▸ Work required
Below are lines of data; restate word for word those running from the line containing "YLu2Ni3In3 (Amm2)" to the line containing "YLu2Ni3In3 was derived", inclusive, and no others.
======== Task material
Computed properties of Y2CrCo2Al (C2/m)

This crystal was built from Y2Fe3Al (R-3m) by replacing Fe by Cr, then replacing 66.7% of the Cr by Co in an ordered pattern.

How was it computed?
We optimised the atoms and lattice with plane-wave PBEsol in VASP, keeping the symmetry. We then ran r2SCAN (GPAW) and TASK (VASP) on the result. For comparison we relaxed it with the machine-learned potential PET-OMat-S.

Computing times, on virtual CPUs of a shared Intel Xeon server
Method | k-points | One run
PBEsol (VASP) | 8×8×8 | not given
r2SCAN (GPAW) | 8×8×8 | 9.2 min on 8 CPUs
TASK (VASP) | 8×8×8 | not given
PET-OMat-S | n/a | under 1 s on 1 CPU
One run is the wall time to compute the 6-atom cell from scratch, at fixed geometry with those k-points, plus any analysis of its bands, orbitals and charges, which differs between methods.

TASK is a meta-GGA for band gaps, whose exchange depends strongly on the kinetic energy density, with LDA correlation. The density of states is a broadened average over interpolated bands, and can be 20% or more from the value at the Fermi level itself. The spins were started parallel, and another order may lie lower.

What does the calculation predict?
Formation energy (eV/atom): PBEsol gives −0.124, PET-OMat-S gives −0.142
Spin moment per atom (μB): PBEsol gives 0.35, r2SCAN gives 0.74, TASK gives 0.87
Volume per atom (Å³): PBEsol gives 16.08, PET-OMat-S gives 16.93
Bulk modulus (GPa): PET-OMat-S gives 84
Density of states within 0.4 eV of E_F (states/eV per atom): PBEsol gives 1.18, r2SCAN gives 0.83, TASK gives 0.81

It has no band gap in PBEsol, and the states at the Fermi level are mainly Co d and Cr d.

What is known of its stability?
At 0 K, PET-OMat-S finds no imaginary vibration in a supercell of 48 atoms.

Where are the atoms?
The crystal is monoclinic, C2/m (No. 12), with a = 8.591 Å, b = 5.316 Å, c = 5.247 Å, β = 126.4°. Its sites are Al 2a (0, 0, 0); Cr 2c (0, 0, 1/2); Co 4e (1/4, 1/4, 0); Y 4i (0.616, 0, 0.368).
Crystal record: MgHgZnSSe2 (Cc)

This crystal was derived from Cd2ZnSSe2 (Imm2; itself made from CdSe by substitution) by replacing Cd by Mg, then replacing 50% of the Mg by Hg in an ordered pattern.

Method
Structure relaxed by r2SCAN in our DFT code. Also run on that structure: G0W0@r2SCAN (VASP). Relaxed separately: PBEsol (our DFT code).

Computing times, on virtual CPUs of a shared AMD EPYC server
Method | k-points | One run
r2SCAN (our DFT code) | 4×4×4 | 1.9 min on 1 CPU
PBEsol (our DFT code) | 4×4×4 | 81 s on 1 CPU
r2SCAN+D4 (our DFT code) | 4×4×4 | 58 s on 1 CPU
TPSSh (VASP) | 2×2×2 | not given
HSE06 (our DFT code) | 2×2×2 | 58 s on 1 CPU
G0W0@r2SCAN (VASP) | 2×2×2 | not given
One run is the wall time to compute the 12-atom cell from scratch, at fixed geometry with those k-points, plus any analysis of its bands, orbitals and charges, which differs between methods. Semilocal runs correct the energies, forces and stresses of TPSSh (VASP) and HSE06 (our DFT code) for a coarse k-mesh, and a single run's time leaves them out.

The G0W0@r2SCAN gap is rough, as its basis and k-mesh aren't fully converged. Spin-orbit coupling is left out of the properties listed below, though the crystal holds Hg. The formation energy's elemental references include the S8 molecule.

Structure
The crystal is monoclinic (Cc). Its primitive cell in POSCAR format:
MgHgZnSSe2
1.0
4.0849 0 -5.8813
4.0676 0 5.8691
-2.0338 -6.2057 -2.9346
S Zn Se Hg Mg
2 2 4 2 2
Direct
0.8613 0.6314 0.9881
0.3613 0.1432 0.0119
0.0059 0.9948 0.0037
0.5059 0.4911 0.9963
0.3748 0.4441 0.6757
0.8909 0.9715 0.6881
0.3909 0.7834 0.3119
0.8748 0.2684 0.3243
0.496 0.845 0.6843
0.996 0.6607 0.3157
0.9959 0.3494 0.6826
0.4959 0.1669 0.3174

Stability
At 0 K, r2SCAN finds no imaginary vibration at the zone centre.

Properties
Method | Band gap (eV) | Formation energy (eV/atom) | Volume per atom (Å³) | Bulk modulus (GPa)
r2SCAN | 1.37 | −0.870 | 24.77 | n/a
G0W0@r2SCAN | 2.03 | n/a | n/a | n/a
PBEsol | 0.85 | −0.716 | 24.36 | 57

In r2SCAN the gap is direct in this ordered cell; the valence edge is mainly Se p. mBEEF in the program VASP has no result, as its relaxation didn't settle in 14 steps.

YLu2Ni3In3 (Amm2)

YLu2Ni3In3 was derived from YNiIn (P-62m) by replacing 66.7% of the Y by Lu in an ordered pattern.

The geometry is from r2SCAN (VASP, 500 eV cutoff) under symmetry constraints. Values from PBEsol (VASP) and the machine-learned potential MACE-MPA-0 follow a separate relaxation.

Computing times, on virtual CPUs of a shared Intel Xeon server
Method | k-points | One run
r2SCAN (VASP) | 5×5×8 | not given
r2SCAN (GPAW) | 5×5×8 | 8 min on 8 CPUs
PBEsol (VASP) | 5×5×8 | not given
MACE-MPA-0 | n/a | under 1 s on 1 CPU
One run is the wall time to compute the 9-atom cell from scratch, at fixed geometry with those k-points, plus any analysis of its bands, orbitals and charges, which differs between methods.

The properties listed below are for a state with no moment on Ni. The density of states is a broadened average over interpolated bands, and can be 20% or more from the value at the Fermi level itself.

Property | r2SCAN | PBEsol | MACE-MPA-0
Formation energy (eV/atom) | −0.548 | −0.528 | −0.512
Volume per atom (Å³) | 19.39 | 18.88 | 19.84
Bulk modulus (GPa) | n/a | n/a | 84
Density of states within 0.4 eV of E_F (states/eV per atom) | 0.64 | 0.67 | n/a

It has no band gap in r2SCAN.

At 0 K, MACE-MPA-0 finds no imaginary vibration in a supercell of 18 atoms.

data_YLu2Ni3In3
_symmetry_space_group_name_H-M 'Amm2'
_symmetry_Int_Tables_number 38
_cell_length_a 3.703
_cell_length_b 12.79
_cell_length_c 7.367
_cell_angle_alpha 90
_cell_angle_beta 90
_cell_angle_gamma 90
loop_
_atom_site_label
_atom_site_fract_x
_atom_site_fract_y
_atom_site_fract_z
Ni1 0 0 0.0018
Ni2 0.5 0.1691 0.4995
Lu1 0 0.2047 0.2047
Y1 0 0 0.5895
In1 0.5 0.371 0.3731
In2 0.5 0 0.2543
================
======== Task material
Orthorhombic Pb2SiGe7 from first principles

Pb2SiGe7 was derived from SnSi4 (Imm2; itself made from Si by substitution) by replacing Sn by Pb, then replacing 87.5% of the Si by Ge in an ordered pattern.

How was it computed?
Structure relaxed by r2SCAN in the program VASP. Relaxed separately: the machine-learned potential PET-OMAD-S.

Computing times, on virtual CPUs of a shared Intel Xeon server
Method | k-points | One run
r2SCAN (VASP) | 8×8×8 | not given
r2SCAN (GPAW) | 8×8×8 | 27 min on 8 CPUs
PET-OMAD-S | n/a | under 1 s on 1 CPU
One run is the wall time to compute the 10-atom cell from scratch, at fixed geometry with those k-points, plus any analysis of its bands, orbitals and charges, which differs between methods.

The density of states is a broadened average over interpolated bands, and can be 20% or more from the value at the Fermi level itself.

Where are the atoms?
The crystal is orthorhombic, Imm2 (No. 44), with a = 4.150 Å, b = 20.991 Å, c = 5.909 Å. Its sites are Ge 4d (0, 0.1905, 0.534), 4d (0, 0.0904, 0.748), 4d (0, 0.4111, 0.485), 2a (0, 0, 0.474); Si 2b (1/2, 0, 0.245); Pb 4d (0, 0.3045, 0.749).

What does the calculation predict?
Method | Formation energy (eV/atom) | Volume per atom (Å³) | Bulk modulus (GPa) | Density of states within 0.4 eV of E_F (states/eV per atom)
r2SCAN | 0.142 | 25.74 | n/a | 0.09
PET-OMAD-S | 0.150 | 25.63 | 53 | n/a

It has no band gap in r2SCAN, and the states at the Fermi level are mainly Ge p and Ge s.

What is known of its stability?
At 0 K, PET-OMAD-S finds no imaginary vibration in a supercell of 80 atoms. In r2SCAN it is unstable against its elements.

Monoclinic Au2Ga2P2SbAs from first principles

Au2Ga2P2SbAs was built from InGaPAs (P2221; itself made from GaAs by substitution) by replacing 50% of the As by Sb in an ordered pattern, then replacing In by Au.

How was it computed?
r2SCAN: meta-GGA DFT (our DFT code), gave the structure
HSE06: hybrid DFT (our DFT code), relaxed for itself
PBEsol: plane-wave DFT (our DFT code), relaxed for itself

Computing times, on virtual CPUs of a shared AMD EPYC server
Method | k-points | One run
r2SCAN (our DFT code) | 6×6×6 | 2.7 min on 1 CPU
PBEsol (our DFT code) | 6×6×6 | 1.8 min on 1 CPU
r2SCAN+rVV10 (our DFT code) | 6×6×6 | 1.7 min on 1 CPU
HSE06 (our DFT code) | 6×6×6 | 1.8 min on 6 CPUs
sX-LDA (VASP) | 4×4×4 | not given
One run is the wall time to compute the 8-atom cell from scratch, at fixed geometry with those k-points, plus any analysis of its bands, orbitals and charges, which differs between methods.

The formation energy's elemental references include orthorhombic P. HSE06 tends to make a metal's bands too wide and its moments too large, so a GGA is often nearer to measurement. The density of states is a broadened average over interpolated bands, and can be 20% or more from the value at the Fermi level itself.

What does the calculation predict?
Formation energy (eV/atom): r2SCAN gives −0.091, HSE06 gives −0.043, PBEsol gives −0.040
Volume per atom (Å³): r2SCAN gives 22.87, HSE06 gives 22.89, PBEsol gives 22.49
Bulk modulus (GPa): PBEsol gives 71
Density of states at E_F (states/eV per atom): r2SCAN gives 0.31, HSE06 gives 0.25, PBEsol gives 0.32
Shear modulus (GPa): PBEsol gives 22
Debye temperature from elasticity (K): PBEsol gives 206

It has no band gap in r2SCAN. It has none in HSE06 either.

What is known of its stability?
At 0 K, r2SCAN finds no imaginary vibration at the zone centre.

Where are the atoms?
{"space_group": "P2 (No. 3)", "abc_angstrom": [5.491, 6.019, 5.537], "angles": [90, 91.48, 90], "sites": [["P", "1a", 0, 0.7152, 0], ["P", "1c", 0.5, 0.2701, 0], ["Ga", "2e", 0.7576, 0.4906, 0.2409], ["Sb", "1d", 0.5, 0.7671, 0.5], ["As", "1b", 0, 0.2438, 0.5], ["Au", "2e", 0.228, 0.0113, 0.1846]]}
================
======== Task material
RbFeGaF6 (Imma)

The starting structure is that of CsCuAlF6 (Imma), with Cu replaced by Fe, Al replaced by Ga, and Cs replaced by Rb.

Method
================
▸ Exercise answer
YLu2Ni3In3 (Amm2)

YLu2Ni3In3 was derived from YNiIn (P-62m) by replacing 66.7% of the Y by Lu in an ordered pattern.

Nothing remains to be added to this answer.